### EXCERPTED TEXT

[LLVMdev] [RFC] Embedding command line options in bitcode (PR21471)

Wed Dec 3 11:39:23 PST 2014

On Tue, Dec 2, 2014 at 4:38 PM, Eric Christopher <echristo at gmail.com> wrote:

>
>
> On Tue Dec 02 2014 at 4:31:43 PM Akira Hatanaka <ahatanak at gmail.com>
> wrote:
>
>> On Tue, Dec 2, 2014 at 3:21 PM, Eric Christopher <echristo at gmail.com>
>> wrote:
>>
>>> On Mon Dec 01 2014 at 4:22:15 PM Bob Wilson <bob.wilson at apple.com>
>>> wrote:
>>>
>>>> Thanks for your feedback, Eric.
>>>>
>>>> I still think we may be talking past each other a little bit, but
>>>> rather than
>>>>
>>>
>>> Might be, sorry if so :(
>>>
>>>
>>>> delving further into the details right now, I’ve suggested to Akira
>>>> that he look into how we should handle other kinds of options. I’m hoping
>>>> that as we look at more of them, we will gain some insight into the
>>>> approach that we want to take here. This patch really only deals with the
>>>> easy cases, and whether we use Akira’s approach or not, I’m not especially
>>>> worried about this kind of option.
>>>>
>>>> Let’s come back to this in a little while after we’ve looked at what to
>>>> do for some other options…..

### PROBLEM REQUIREMENTS
According to the mailing list thread on embedding command line options in bitcode, what kind of cases does Bob Wilson say the patch really deals with? Please answer in a few words.

### LISTED RECORDS

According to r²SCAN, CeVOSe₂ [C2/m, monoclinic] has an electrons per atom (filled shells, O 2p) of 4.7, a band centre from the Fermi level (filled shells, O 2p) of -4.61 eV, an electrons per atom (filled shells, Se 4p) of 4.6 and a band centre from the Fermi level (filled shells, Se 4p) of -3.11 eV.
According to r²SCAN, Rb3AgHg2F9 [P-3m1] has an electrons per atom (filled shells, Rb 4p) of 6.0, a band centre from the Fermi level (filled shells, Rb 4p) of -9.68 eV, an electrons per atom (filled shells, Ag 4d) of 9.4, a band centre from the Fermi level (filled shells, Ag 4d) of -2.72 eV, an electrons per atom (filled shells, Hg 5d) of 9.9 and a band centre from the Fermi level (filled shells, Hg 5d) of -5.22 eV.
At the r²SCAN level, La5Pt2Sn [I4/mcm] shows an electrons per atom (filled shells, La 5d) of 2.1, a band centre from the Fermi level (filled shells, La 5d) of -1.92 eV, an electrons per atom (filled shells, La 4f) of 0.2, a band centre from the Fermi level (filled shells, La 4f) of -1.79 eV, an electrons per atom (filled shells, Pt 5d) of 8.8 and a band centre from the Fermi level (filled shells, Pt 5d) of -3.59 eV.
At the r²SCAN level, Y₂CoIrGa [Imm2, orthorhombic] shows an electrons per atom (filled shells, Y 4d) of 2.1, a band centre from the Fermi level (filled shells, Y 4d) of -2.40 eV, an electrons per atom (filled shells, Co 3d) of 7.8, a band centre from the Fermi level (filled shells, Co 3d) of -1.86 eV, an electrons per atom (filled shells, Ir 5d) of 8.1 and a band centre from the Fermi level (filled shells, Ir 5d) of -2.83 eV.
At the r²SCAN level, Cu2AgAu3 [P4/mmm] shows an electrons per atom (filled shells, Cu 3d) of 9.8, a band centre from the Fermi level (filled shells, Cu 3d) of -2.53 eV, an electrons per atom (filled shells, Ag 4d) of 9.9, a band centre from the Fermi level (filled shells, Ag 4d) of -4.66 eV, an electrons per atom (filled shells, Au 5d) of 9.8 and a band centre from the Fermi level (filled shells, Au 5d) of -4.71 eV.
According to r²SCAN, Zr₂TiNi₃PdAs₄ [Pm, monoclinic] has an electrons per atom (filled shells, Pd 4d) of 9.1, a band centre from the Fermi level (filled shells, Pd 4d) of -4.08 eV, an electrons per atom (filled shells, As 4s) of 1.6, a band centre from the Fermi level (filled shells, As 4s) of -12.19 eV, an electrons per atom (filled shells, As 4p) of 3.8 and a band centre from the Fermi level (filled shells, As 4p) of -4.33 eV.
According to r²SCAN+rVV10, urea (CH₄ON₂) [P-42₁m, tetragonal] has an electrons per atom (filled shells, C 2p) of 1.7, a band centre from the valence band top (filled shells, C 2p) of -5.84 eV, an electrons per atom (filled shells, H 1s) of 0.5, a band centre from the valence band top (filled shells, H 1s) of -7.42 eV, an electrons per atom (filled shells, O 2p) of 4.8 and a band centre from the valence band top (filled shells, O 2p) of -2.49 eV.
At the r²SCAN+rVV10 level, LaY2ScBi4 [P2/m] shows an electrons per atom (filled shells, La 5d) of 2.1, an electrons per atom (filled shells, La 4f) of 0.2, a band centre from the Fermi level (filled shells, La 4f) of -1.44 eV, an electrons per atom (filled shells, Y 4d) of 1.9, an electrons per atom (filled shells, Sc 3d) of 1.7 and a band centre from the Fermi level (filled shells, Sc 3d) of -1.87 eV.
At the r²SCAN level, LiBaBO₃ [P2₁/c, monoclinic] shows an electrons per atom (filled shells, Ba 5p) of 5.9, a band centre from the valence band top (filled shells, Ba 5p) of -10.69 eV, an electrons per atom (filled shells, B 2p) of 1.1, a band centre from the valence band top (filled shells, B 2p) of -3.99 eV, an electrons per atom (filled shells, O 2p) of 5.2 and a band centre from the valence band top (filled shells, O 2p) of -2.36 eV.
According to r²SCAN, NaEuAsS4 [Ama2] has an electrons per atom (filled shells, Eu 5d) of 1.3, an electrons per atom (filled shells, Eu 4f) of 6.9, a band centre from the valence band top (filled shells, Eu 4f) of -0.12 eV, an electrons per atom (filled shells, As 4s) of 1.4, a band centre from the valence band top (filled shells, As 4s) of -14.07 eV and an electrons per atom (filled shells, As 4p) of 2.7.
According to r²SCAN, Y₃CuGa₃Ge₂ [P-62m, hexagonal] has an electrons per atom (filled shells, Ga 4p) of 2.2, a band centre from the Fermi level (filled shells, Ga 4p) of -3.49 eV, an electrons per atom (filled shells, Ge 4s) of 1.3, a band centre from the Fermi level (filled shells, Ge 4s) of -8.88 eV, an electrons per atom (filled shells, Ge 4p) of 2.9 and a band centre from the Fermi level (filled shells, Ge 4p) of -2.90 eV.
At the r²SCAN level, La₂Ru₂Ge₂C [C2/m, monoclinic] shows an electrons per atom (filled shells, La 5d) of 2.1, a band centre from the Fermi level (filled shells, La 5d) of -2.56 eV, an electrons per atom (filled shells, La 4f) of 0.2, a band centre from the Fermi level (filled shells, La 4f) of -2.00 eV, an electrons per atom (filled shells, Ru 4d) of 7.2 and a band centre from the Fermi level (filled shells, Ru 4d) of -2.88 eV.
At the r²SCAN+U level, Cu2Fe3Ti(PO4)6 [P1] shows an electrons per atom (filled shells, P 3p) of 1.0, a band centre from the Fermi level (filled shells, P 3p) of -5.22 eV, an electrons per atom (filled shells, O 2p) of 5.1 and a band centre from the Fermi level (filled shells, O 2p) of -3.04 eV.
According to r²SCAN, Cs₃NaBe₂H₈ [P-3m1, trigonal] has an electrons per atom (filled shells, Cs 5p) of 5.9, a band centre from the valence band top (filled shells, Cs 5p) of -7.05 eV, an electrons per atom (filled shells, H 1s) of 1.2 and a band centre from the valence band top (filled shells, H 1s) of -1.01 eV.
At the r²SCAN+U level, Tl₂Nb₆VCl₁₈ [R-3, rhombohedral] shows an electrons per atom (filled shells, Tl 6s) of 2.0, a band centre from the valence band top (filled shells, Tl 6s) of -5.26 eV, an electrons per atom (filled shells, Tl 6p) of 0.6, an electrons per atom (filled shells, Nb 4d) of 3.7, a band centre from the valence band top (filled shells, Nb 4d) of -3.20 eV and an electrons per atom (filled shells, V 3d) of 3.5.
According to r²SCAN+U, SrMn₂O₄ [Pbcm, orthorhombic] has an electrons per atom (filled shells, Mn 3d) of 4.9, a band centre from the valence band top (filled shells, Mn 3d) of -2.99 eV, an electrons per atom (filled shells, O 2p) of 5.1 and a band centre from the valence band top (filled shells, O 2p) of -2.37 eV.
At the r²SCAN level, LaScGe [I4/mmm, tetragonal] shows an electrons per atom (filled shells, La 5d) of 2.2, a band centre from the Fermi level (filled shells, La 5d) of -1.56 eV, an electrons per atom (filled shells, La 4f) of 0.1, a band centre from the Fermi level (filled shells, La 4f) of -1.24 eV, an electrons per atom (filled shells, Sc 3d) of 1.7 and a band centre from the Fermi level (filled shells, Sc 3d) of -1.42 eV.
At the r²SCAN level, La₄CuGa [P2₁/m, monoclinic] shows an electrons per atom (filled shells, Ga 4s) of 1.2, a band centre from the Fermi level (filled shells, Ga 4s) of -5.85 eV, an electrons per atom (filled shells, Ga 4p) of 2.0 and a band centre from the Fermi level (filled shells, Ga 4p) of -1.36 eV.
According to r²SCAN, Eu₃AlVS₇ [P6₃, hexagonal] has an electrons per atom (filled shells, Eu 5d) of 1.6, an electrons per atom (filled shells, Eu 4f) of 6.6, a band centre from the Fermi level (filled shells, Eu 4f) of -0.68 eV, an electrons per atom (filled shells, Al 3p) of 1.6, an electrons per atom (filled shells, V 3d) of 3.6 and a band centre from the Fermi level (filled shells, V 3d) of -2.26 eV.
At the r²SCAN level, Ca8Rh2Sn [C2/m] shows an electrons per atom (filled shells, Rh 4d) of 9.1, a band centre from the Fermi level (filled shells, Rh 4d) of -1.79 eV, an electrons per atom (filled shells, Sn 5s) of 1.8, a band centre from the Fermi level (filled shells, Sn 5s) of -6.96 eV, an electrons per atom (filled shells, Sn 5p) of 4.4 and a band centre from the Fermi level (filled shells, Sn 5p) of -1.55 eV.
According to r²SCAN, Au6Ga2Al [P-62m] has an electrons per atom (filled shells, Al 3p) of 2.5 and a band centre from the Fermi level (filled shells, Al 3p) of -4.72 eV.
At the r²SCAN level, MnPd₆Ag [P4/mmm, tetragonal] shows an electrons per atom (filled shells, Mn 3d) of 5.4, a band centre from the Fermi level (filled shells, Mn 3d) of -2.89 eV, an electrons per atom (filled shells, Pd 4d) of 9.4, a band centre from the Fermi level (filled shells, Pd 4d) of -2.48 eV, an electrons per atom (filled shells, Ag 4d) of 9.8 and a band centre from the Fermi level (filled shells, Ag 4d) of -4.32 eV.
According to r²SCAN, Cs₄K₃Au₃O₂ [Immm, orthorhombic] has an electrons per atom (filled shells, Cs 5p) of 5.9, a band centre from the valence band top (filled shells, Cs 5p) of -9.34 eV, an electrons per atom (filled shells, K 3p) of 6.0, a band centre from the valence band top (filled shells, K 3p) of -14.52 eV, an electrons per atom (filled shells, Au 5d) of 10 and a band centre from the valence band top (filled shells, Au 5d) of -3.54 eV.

### EXPECTED ANSWER
Only the easy cases.